• **YOUR TASK**
List every supermarket chain that the article about the Vacant Lots exhibition mentions by name.

[Opening EXCERPT TO READ section]

New WW Exhibition Explores The Artificial Worlds Of Supermarkets

The WW Gallery in London are presenting Vacant Lots, an exhibition of paintings by Susie Hamilton and Inguna Gremzde. While Hamilton and Gremzde reference the tradition of figurative landscapes and portraits, the psychological charge and setting of their work is a phenomenon of the contemporary world. The vacant lots of their paintings are the metropolitan deserts of Asda, Iceland, Lidl and Tesco, the modern supermarket.

Like the extension of blank concrete airport runways or the multiplication of identikit skyscrapers, office blocks and housing developments, the continual expansion of supermarkets leads to a paradoxical paralysis of choice. Hamilton and Gremzde reflect upon the soulless non-places and waste lands of our consumer super-cities, presenting a bleak vision charged with melancholy. 

Susie Hamilton’s Women Shoppers shuffle through the freezer aisles: solitary, obese and elderly. Inguna Gremzde’s paintings on plastic lids are both intimate miniatures and mass-produced portraits of a single figure moving through the non-narrative of a shopping trip. The subjects of both Hamilton and Gremzde become anonymous consumers in a tribe of vacant shoppers as they are processed by supermarkets through a wilderness of discounts, reductions and special offers.

This exploration of supermarket psychology is fuelled by a social paranoia which stretches beyond the depressing monotony of the weekly shop.  The chaos and anarchy which is caused by the order of J G Ballard’s forty-storey High Rise packed with a ‘glut of conveniences’, seems to lurk behind the sterile aisles. Barry Schwartz describes this ‘paradox of choice’: “There is vastly too much choice in the modern world and we are paying an enormous price for it. It makes us feel helpless, mentally paralysed and profoundly dissatisfied.”1

At odds with the insistent visceral assault of supermarket crowds, bright colours, stark strip-lighting, the relentless pop drone and piped smells, the works in Vacant Lots carry a sense of the dystopia masked by this artificial superstore environment.

Opening during Frieze Week Vacant Lots will offer a counterpoint to the art fair. With its temporary white walls and neatly divided cubicles Frieze offers another type of consumerist waste-land, an art superstore for convenience purchases.

[Closing EXCERPT TO READ section]
[Opening RECORDS PROVIDED section]

Simulation summary

Calculations on the (001) face of Zr$_{2}$N (I4$_{1}$/amd, no. 141) (film 7.1 angstroms in thickness) with MS1 yield a density of states within about 0.2 eV of the Fermi level of 0.491 states/eV per atom.
Calculations on the (010) surface of TeSe (P212121) (16.4 Å film) with MVS (remark: doubtful) yield a work function of 5.16 eV.
Calculations on a sheet of Ni5GaSe2 (I4/mmm) (1 layer) with r²SCAN yield a density of states within about 0.2 eV of the Fermi level of 0.468 states/eV per atom.
With r²SCAN, we obtain for the (110) surface of FrAt (Pm-3m) (9.9 Å film) an ionization potential of 4.88 eV.
With GGA-PBEsol, we obtain for the (010) face of Ba$_{2}$SrAg (Pnma, no. 62) (film 16.6 angstroms in thickness) a work function of 2.31 eV.
With r²SCAN, we obtain for a F-on-N substitution (FN) in La$_{3}$B$_{2}$N$_{4}$ (Immm, no. 71) (1 out of 16) a substitution energy of -2.03 eV.
With r2SCAN+SOC, we obtain for TaMoSi$_{2}$C$_{4}$ (P3m1, no. 156) a density of states within about 0.4 eV of the Fermi level of 0.371 states/eV per atom.
With HSE06, we obtain for In2SbBi (I-42d) (remark: doubtful: it includes the strain energy of another functional's geometry) a formation energy of -0.15 eV/atom.
Calculations on an oxygen substitutional on sulfur in Cd3SSeTe (P63mc) (1 in 6) with HSE06 yield a calculated gap between filled and empty levels of 0.576 eV.
With r²SCAN, we obtain for a Ti-on-Sc substitution (TiSc) in ScCuZnAl (F$\bar{4}$3m, no. 216) (1 out of 8) (remark: doubtful: it includes the strain energy of another functional's geometry) a substitution energy of 0.74 eV.
With HSE06, we obtain for a neutral Zn vacancy (next to 1 Se and 3 Te) in HgZn2Se2Te (P3m1) (24-atom cell, from the pure elements) (remark: doubtful: it includes the strain energy of another functional's geometry) a formation energy of 3.22 eV.
With optB86b-vdW, we obtain for neutral Se on the Te site (SeTe) (site 1 of 3) in Pt$_{3}$SSe$_{2}$Te$_{3}$ (Cm, no. 8) (27-atom supercell) a density of states within about 0.4 eV of the Fermi level of 0.317 states/eV per atom.
With GGA-PBEsol, we obtain for Pd$_{2}$AuCu$_{2}$ (Cmcm, no. 63) a transverse speed of sound in a polycrystal of 1.868 km/s and an elastic Debye temperature of 262.2 K.
Calculations on the (101) surface of Pt2Ni3 (I4/mmm) (7.9 Å film) with r²SCAN yield a work function of 4.73 eV.
With GGA-PBEsol, we obtain for Sr$_{2}$Pd$_{2}$In$_{3}$ (C2/m, no. 12) an elastic Debye temperature of 218.9 K.
Calculations on a thin film exposing the (100) face of HfTaSi (thickness: approx. 11 Å, indexing: ordered cell, substitution: Mo for outermost Ta) with GGA-PBEsol yield a calculated band gap of 0.00 eV.
With vdW-DF, we obtain for a neutral H interstitial defect ($\mathrm{H_{i}}$) in Li$_{2}$CaHfF$_{8}$ (I$\bar{4}$, no. 82) (24-atom supercell) a net spin moment of the cell of 1 μB.
With HSE06, we obtain for Ge6SiC (R3m) a density of states within about 0.2 eV of the Fermi level of 0.054 states/eV per atom.
Calculations on a Re-on-Mg substitution (ReMg) in antifluorite Mg$_{2}$Ge (Fm$\bar{3}$m, no. 225) (1 out of 16) with r²SCAN yield a lattice constant a of 6.320 Å, a mean distance from the doped site to its 4 nearest neighbours of 2.623 Å and a change in volume per atom of -2.131 %.
Calculations on Bi substituting for Ti (3-fold site) in Ti2Mo2S7Te (P3m1) (1 in 8) with OFR2 yield a density of states within about 0.4 eV of the Fermi level of 0.321 states/eV per atom, a spin polarisation near the Fermi level of 6.44 % and a largest spin moment on one atom of 0.282 μB.
Calculations on the neutral Ga self-interstitial ($\mathrm{Ga_{i}}$) in Ba$_{2}$Pd$_{6}$GaAs (R$\bar{3}$m, no. 166) (30-atom supercell) with SOGGA yield a density of states within about 0.4 eV of the Fermi level of 0.358 states/eV per atom.
Calculations on the (110) surface of antifluorite Rb2O (Fm-3m) (14.2 Å film) with HISS yield a calculated smallest direct gap of 2.224 eV.
Calculations on the (110) face of LiGaSi (F$\bar{4}$3m, no. 216) (film 4.1 angstroms in thickness) with r2SCAN+D3(BJ)-ATM+SOC yield a work function of 3.35 eV.
With r2SCAN+rVV10, we obtain for the (10$\bar{1}$1) face of BaBi$_{2}$O$_{6}$ (P$\bar{3}$1m, no. 162) (film 3.7 angstroms in thickness) an electron affinity of 5.11 eV.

[Closing RECORDS PROVIDED section]

• **REPLY**
Asda, Iceland, Lidl and Tesco.